**WHAT IS REQUIRED**
Would you output the entries below only from the line containing "Within r2SCAN, Ba2SiS4" through the line containing "CsLiCd3O4 (P21/m) was", exactly as they stand and with both ends included?

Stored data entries
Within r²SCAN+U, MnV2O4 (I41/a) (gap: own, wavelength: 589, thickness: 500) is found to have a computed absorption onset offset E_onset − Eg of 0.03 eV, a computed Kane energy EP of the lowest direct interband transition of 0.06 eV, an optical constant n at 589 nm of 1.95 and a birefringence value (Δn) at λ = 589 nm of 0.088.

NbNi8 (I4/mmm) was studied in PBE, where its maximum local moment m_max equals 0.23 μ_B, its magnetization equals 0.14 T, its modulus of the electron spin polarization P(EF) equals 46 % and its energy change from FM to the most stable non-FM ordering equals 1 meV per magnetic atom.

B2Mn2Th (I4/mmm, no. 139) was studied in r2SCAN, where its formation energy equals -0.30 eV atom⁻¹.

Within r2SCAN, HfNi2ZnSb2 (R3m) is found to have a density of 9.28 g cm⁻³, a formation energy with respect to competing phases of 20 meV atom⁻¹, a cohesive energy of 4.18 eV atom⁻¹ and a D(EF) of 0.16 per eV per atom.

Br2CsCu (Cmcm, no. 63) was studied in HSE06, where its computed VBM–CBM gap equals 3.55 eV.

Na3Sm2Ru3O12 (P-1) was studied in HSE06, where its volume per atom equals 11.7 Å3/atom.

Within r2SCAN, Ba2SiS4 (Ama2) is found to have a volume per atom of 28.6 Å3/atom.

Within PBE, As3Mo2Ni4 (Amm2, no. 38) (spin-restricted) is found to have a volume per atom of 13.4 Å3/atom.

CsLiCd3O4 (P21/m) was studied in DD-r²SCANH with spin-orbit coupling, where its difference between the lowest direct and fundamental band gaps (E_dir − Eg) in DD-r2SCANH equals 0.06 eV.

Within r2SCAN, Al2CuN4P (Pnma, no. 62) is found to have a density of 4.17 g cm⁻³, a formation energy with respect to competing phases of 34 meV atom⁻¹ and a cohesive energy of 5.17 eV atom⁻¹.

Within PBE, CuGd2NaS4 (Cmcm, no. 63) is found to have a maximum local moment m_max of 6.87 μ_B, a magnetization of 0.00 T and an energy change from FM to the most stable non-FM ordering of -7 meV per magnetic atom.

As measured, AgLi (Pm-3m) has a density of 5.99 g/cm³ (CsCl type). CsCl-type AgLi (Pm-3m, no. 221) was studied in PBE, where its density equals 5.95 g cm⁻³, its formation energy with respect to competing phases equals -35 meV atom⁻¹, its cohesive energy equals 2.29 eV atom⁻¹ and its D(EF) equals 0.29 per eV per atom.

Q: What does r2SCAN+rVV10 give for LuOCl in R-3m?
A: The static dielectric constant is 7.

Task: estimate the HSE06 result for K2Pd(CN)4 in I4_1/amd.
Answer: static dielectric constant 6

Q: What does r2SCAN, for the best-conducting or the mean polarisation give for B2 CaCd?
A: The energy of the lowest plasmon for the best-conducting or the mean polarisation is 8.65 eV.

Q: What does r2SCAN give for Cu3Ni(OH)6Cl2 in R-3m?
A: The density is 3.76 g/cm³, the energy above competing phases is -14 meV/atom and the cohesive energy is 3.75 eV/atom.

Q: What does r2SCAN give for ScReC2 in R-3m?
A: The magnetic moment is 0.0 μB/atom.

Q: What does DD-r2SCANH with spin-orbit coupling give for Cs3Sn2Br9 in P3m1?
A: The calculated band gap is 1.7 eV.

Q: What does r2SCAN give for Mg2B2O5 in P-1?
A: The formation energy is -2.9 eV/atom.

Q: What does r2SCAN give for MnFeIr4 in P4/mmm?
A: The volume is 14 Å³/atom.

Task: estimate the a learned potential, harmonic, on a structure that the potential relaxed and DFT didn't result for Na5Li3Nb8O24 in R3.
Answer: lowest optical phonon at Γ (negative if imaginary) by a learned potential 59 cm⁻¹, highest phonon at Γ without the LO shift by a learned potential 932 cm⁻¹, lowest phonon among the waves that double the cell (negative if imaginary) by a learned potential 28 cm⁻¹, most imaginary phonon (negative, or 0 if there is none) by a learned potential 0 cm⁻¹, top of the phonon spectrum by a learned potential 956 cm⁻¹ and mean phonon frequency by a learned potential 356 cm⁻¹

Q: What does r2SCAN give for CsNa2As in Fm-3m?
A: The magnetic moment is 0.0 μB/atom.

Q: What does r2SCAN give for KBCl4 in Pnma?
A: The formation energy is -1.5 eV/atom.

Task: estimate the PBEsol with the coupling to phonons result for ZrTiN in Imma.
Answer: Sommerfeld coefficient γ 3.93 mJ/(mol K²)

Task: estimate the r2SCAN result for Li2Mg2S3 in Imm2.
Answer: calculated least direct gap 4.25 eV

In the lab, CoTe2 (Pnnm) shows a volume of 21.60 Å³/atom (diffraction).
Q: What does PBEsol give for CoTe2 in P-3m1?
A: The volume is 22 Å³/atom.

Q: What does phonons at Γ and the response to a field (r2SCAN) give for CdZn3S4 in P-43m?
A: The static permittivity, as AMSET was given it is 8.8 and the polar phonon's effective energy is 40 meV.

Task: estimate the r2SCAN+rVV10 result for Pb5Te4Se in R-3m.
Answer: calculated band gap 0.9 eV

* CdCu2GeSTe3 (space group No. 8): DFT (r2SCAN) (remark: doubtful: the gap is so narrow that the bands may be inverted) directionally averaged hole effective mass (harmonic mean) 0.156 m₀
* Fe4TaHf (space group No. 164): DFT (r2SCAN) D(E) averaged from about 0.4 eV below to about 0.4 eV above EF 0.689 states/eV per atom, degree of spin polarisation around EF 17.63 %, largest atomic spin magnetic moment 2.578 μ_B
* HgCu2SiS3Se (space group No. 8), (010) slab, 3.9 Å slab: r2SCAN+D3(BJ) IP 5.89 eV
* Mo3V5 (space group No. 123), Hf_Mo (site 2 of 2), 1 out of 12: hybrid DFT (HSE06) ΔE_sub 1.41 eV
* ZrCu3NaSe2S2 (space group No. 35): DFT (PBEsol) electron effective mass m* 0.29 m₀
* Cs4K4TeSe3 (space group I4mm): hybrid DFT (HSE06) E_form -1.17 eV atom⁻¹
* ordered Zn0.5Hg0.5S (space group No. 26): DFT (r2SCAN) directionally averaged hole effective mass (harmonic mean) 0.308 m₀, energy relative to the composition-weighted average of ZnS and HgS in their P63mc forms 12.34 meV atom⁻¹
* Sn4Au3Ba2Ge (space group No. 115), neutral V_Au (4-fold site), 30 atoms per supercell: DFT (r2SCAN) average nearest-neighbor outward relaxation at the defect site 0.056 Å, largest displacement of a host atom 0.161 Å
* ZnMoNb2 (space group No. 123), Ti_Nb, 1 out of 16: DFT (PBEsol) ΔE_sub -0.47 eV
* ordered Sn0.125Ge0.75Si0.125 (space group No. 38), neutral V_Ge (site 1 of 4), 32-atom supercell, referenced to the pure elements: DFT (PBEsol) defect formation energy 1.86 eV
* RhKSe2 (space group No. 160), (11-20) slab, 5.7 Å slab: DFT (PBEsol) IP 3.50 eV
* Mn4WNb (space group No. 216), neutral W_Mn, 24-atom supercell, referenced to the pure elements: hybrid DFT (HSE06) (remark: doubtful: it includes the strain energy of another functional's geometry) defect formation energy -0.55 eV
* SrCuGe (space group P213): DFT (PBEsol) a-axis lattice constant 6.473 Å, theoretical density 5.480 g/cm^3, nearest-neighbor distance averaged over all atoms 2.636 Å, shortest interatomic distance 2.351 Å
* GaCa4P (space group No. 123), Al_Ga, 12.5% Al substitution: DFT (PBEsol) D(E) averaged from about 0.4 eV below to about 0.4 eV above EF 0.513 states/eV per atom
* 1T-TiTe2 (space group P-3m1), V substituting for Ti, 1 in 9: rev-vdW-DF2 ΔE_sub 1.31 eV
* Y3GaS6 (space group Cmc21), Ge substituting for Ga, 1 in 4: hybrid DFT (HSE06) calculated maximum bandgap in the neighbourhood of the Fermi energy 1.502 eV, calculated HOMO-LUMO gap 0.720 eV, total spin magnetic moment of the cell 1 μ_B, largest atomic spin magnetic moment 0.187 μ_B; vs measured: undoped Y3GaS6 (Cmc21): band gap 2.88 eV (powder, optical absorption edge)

**RESPONSE TO THE TASK**
Within r2SCAN, Ba2SiS4 (Ama2) is found to have a volume per atom of 28.6 Å3/atom.

Within PBE, As3Mo2Ni4 (Amm2, no. 38) (spin-restricted) is found to have a volume per atom of 13.4 Å3/atom.

CsLiCd3O4 (P21/m) was studied in DD-r²SCANH with spin-orbit coupling, where its difference between the lowest direct and fundamental band gaps (E_dir − Eg) in DD-r2SCANH equals 0.06 eV.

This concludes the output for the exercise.